All of the data needs to be reproduced with no alterations.

Information supplied =
━━━━━━━━━━━━━━━━━━━━━━━━━━━━━━

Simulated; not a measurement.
{"formula": "LaPd2F11", "space_group": "I4/mcm", "property": "orbital make-up of the electronic states", "method": {"name": "r²SCAN, with Löwdin's projections of the states", "program": "our DFT code", "known_error": "In our tests on 61 crystals, our DFT code and VASP agreed within 0.05 eV on a centre and 1 point on a share nine times in ten, but another choice of orbitals often changes a share by 10 to 60% of itself, and typically moves a centre by 0.1 eV, or by 0.3 for an early metal's d and 0.7 for a metal's p."}, "notes": ["Our DFT code projects the states on free atoms' orbitals, made orthogonal by Löwdin's method, and our own script averages over energy, so counts and shares are approximate.", "A shell's centre is the mean energy of the middle 80% of its filled states, over all its element's atoms, and its marks are the means around their 10% and 90% points. Its count includes its share of the bonds, so a formally empty shell has one too.", "What a shell has below the lowest energy that is counted, as in the 2s bands of N, O and F, is left out, so its count can be short.", "Energies are from the valence-band top, and states are counted down to −12 eV. A shell may have gaps between its marks, so its centre is a mean and needn't be a level. Weight in a distant band can pull a mark far out, and the centre too.", "The shares of the highest filled and the lowest empty state are means over any states that are degenerate with them. Those within 0.3 eV can differ, since a flatter band nearby can outweigh that state.", "The rest of the states lies in shells that aren't named, such as most elements' outer s, or in no orbital, as between the atoms. Most metals' empty p shells aren't projected on, so their neighbours' counts and shares take in part of that weight.", "The d shell of La is wide enough to take in part of the neighbours' states, so its weight in the filled states can be too high.", "The f shell of La is empty in the free atom, so its count is mixed in from other states, and its weight in the filled states depends much on the projection.", "The remaining notes are on the crystal's structure and ground state.", "In our tests on compounds of Rh, Ir, Pd, Pt or Au with oxygen or a halogen, the gap in r²SCAN was typically 30 to 50% narrower than HSE06's, which may itself be too wide."], "structure": {"cell": {"a": 8.854, "c": 10.562}, "sites": [["La", "4a", 0, 0, 0.25], ["Pd", "8h", 0.1615, 0.6615, 0], ["F", "4d", 0, 0.5, 0], ["F", "8h", 0.3082, 0.8082, 0], ["F", "32m", 0.0589, 0.2257, 0.3708]], "relaxed_in": "r²SCAN", "starting_structure": "a calculated one from the Alexandria database"}, "values": {"filled_shells": {"La 5d": {"electrons_per_atom": 0.8, "centre_eV": -3.72, "lower_mark_eV": -6.0, "upper_mark_eV": -1.5}, "La 4f": {"electrons_per_atom": 0.2, "centre_eV": -2.95, "lower_mark_eV": -5.3, "upper_mark_eV": -1.1}, "Pd 4d": {"electrons_per_atom": 7.5, "centre_eV": -3.56, "lower_mark_eV": -6.2, "upper_mark_eV": -0.4}, "F 2p": {"electrons_per_atom": 5.5, "centre_eV": -2.83, "lower_mark_eV": -5.3, "upper_mark_eV": -1.0}}, "shares_within_0.3_eV_of_the_valence_band_top_percent": {"F 2p": 60, "Pd 4d": 38, "the rest": 2}, "shares_within_0.3_eV_of_the_conduction_band_bottom_percent": {"Pd 4d": 50, "F 2p": 41, "La 5d": 2, "the rest": 6}, "shares_of_the_highest_filled_state_percent": {"F 2p": 61, "Pd 4d": 38, "the rest": 2}, "shares_of_the_lowest_empty_state_percent": {"Pd 4d": 53, "F 2p": 31, "La 5d": 8, "the rest": 7}}, "ground_state": {"method": "r²SCAN", "program": "our DFT code", "energy_above_hull_meV_per_atom": 29, "magnetic_order": "none"}, "run_times": {"this_property": ["Our DFT code, r²SCAN single point with density of states (28 atoms, 4×4×4 k-mesh, 9×9×9 k-mesh for the density of states): 33 s on 16 vCPUs (AMD EPYC)."]}}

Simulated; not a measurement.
{"formula": "Sr2YZn6", "space_group": "P6/mmm", "property": "relaxed structure and formation energy", "method": {"name": "r²SCAN", "program": "dft", "known_error": "On alloys and other crystals with few anions or none in our tests, it missed measured formation enthalpies by 0.05 eV per atom and volumes by 1.5% on average. Its competing phases and elements may have used any of our builds. Put on one zero, their energies agreed within 0.13 meV per atom in nine of ten, but about one magnetic run in fifty ended in another state."}, "notes": ["A learned potential took the relaxation's first steps, and DFT finished it. No distortion of lower symmetry was looked for, except any that an order of spins or orbitals brings, so the crystal may be unstable against one.", "The hull is built from a list of measured and predicted phases of these elements, in the same method. Most of those were relaxed by a learned potential and then loosely by DFT, which in a few left the potential's cell as it was.", "In our tests the cohesive energies of 22 transition metals missed by 0.4 eV per atom on average, and a compound carries its elements' errors in proportion.", "The states at the Fermi level are averaged over about 0.1 eV.", "The formation energy is relative to fcc Sr (ferromagnetic in r²SCAN, unlike the real metal; the moments lower that metal by about 8 meV per Sr atom), hcp Y (ferromagnetic in r²SCAN, unlike the real metal; the moments lower that metal by about 40 meV per Y atom) and hcp Zn.", "Our list of phases has no other structure of this formula, so none was compared."], "structure": {"cell": {"a": 7.782, "c": 3.943}, "sites": [["Sr", "2c", "1/3", "2/3", 0], ["Y", "1a", 0, 0, 0], ["Zn", "6k", 0.3272, 0, 0.5]], "relaxed_in": "r²SCAN", "before_relaxation": {"source": "a guess, made by putting other elements into a known structure and scaling its cell", "space_group": "P6/mmm", "cell": {"a": 7.83, "c": 3.913}, "sites": [["Sr", "2c", "1/3", "2/3", 0], ["Y", "1a", 0, 0, 0], ["Zn", "6k", 0.3315, 0, 0.5]]}}, "values": {"formation_energy_eV_per_atom": -0.267, "energy_above_hull_meV_per_atom": 65, "cohesive_energy_eV_per_atom": 2.11, "band_gap_eV": 0.0, "states_at_fermi_level_per_eV_per_atom": 0.75, "unenhanced_sommerfeld_coefficient_mJ_per_K2_per_mol_of_atoms": 1.76, "density_g_per_cm3": 5.27, "volume_Å3_per_atom": 22.98, "magnetic_order": "none", "dimensions_of_bonding": 3, "is_polar": false, "nearest_neighbours_Å": {"Zn–Zn": 2.55, "Y–Zn": 3.22, "Sr–Zn": 3.28}, "neighbours": {"Sr": "12 Zn at 3.28 Å", "Y": "12 Zn at 3.22 Å", "Zn": "3 Zn (2 at 2.55 and 1 at 2.69 Å), 2 Y at 3.22 Å and 4 Sr at 3.28 Å"}, "shortest_distances_of_other_pairs_Å": {"Sr–Sr": 3.94, "Y–Y": 3.94}, "lowest_mixture_of_other_formulas": [{"formula": "SrYZn4", "space_group": "P6/mmm", "share_of_atoms": 0.667, "formation_energy_eV_per_atom": -0.375, "structure_is_by_analogy": true}, {"formula": "SrZn2", "space_group": "Imma", "share_of_atoms": 0.333, "formation_energy_eV_per_atom": -0.246, "structure_is_from": "the Materials Project"}], "energy_above_that_mixture_meV_per_atom": 65}, "notes_on_the_results": {"notes": ["No lower state came from starting with parallel spins."]}, "run_times": {"relaxation_and_ground_state": ["The learned potential PET-MAD, first guess at the structure, which DFT may not use (9 atoms): 14 s on 4 vCPUs (AMD EPYC).", "r²SCAN single point, 5 runs (9 atoms): from 9 s (225 k-points, light settings) to 17 s (637 k-points) on 4 vCPUs (AMD EPYC), summing to 67 s.", "r²SCAN relaxation (9 atoms, 250 k-points, 5 steps): 19 s on 4 vCPUs (AMD EPYC).", "r²SCAN single point with band energies (9 atoms, 250 k-points, bands at 128 k-points): 14 s on 16 vCPUs (Intel Xeon).", "Together these used 10 vCPU-minutes."]}}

━━━━━━━━━━━━━━━━━━━━━━━━━━━━━━

Response for this exercise =
Simulated; not a measurement.
{"formula": "LaPd2F11", "space_group": "I4/mcm", "property": "orbital make-up of the electronic states", "method": {"name": "r²SCAN, with Löwdin's projections of the states", "program": "our DFT code", "known_error": "In our tests on 61 crystals, our DFT code and VASP agreed within 0.05 eV on a centre and 1 point on a share nine times in ten, but another choice of orbitals often changes a share by 10 to 60% of itself, and typically moves a centre by 0.1 eV, or by 0.3 for an early metal's d and 0.7 for a metal's p."}, "notes": ["Our DFT code projects the states on free atoms' orbitals, made orthogonal by Löwdin's method, and our own script averages over energy, so counts and shares are approximate.", "A shell's centre is the mean energy of the middle 80% of its filled states, over all its element's atoms, and its marks are the means around their 10% and 90% points. Its count includes its share of the bonds, so a formally empty shell has one too.", "What a shell has below the lowest energy that is counted, as in the 2s bands of N, O and F, is left out, so its count can be short.", "Energies are from the valence-band top, and states are counted down to −12 eV. A shell may have gaps between its marks, so its centre is a mean and needn't be a level. Weight in a distant band can pull a mark far out, and the centre too.", "The shares of the highest filled and the lowest empty state are means over any states that are degenerate with them. Those within 0.3 eV can differ, since a flatter band nearby can outweigh that state.", "The rest of the states lies in shells that aren't named, such as most elements' outer s, or in no orbital, as between the atoms. Most metals' empty p shells aren't projected on, so their neighbours' counts and shares take in part of that weight.", "The d shell of La is wide enough to take in part of the neighbours' states, so its weight in the filled states can be too high.", "The f shell of La is empty in the free atom, so its count is mixed in from other states, and its weight in the filled states depends much on the projection.", "The remaining notes are on the crystal's structure and ground state.", "In our tests on compounds of Rh, Ir, Pd, Pt or Au with oxygen or a halogen, the gap in r²SCAN was typically 30 to 50% narrower than HSE06's, which may itself be too wide."], "structure": {"cell": {"a": 8.854, "c": 10.562}, "sites": [["La", "4a", 0, 0, 0.25], ["Pd", "8h", 0.1615, 0.6615, 0], ["F", "4d", 0, 0.5, 0], ["F", "8h", 0.3082, 0.8082, 0], ["F", "32m", 0.0589, 0.2257, 0.3708]], "relaxed_in": "r²SCAN", "starting_structure": "a calculated one from the Alexandria database"}, "values": {"filled_shells": {"La 5d": {"electrons_per_atom": 0.8, "centre_eV": -3.72, "lower_mark_eV": -6.0, "upper_mark_eV": -1.5}, "La 4f": {"electrons_per_atom": 0.2, "centre_eV": -2.95, "lower_mark_eV": -5.3, "upper_mark_eV": -1.1}, "Pd 4d": {"electrons_per_atom": 7.5, "centre_eV": -3.56, "lower_mark_eV": -6.2, "upper_mark_eV": -0.4}, "F 2p": {"electrons_per_atom": 5.5, "centre_eV": -2.83, "lower_mark_eV": -5.3, "upper_mark_eV": -1.0}}, "shares_within_0.3_eV_of_the_valence_band_top_percent": {"F 2p": 60, "Pd 4d": 38, "the rest": 2}, "shares_within_0.3_eV_of_the_conduction_band_bottom_percent": {"Pd 4d": 50, "F 2p": 41, "La 5d": 2, "the rest": 6}, "shares_of_the_highest_filled_state_percent": {"F 2p": 61, "Pd 4d": 38, "the rest": 2}, "shares_of_the_lowest_empty_state_percent": {"Pd 4d": 53, "F 2p": 31, "La 5d": 8, "the rest": 7}}, "ground_state": {"method": "r²SCAN", "program": "our DFT code", "energy_above_hull_meV_per_atom": 29, "magnetic_order": "none"}, "run_times": {"this_property": ["Our DFT code, r²SCAN single point with density of states (28 atoms, 4×4×4 k-mesh, 9×9×9 k-mesh for the density of states): 33 s on 16 vCPUs (AMD EPYC)."]}}

Simulated; not a measurement.
{"formula": "Sr2YZn6", "space_group": "P6/mmm", "property": "relaxed structure and formation energy", "method": {"name": "r²SCAN", "program": "dft", "known_error": "On alloys and other crystals with few anions or none in our tests, it missed measured formation enthalpies by 0.05 eV per atom and volumes by 1.5% on average. Its competing phases and elements may have used any of our builds. Put on one zero, their energies agreed within 0.13 meV per atom in nine of ten, but about one magnetic run in fifty ended in another state."}, "notes": ["A learned potential took the relaxation's first steps, and DFT finished it. No distortion of lower symmetry was looked for, except any that an order of spins or orbitals brings, so the crystal may be unstable against one.", "The hull is built from a list of measured and predicted phases of these elements, in the same method. Most of those were relaxed by a learned potential and then loosely by DFT, which in a few left the potential's cell as it was.", "In our tests the cohesive energies of 22 transition metals missed by 0.4 eV per atom on average, and a compound carries its elements' errors in proportion.", "The states at the Fermi level are averaged over about 0.1 eV.", "The formation energy is relative to fcc Sr (ferromagnetic in r²SCAN, unlike the real metal; the moments lower that metal by about 8 meV per Sr atom), hcp Y (ferromagnetic in r²SCAN, unlike the real metal; the moments lower that metal by about 40 meV per Y atom) and hcp Zn.", "Our list of phases has no other structure of this formula, so none was compared."], "structure": {"cell": {"a": 7.782, "c": 3.943}, "sites": [["Sr", "2c", "1/3", "2/3", 0], ["Y", "1a", 0, 0, 0], ["Zn", "6k", 0.3272, 0, 0.5]], "relaxed_in": "r²SCAN", "before_relaxation": {"source": "a guess, made by putting other elements into a known structure and scaling its cell", "space_group": "P6/mmm", "cell": {"a": 7.83, "c": 3.913}, "sites": [["Sr", "2c", "1/3", "2/3", 0], ["Y", "1a", 0, 0, 0], ["Zn", "6k", 0.3315, 0, 0.5]]}}, "values": {"formation_energy_eV_per_atom": -0.267, "energy_above_hull_meV_per_atom": 65, "cohesive_energy_eV_per_atom": 2.11, "band_gap_eV": 0.0, "states_at_fermi_level_per_eV_per_atom": 0.75, "unenhanced_sommerfeld_coefficient_mJ_per_K2_per_mol_of_atoms": 1.76, "density_g_per_cm3": 5.27, "volume_Å3_per_atom": 22.98, "magnetic_order": "none", "dimensions_of_bonding": 3, "is_polar": false, "nearest_neighbours_Å": {"Zn–Zn": 2.55, "Y–Zn": 3.22, "Sr–Zn": 3.28}, "neighbours": {"Sr": "12 Zn at 3.28 Å", "Y": "12 Zn at 3.22 Å", "Zn": "3 Zn (2 at 2.55 and 1 at 2.69 Å), 2 Y at 3.22 Å and 4 Sr at 3.28 Å"}, "shortest_distances_of_other_pairs_Å": {"Sr–Sr": 3.94, "Y–Y": 3.94}, "lowest_mixture_of_other_formulas": [{"formula": "SrYZn4", "space_group": "P6/mmm", "share_of_atoms": 0.667, "formation_energy_eV_per_atom": -0.375, "structure_is_by_analogy": true}, {"formula": "SrZn2", "space_group": "Imma", "share_of_atoms": 0.333, "formation_energy_eV_per_atom": -0.246, "structure_is_from": "the Materials Project"}], "energy_above_that_mixture_meV_per_atom": 65}, "notes_on_the_results": {"notes": ["No lower state came from starting with parallel spins."]}, "run_times": {"relaxation_and_ground_state": ["The learned potential PET-MAD, first guess at the structure, which DFT may not use (9 atoms): 14 s on 4 vCPUs (AMD EPYC).", "r²SCAN single point, 5 runs (9 atoms): from 9 s (225 k-points, light settings) to 17 s (637 k-points) on 4 vCPUs (AMD EPYC), summing to 67 s.", "r²SCAN relaxation (9 atoms, 250 k-points, 5 steps): 19 s on 4 vCPUs (AMD EPYC).", "r²SCAN single point with band energies (9 atoms, 250 k-points, bands at 128 k-points): 14 s on 16 vCPUs (Intel Xeon).", "Together these used 10 vCPU-minutes."]}}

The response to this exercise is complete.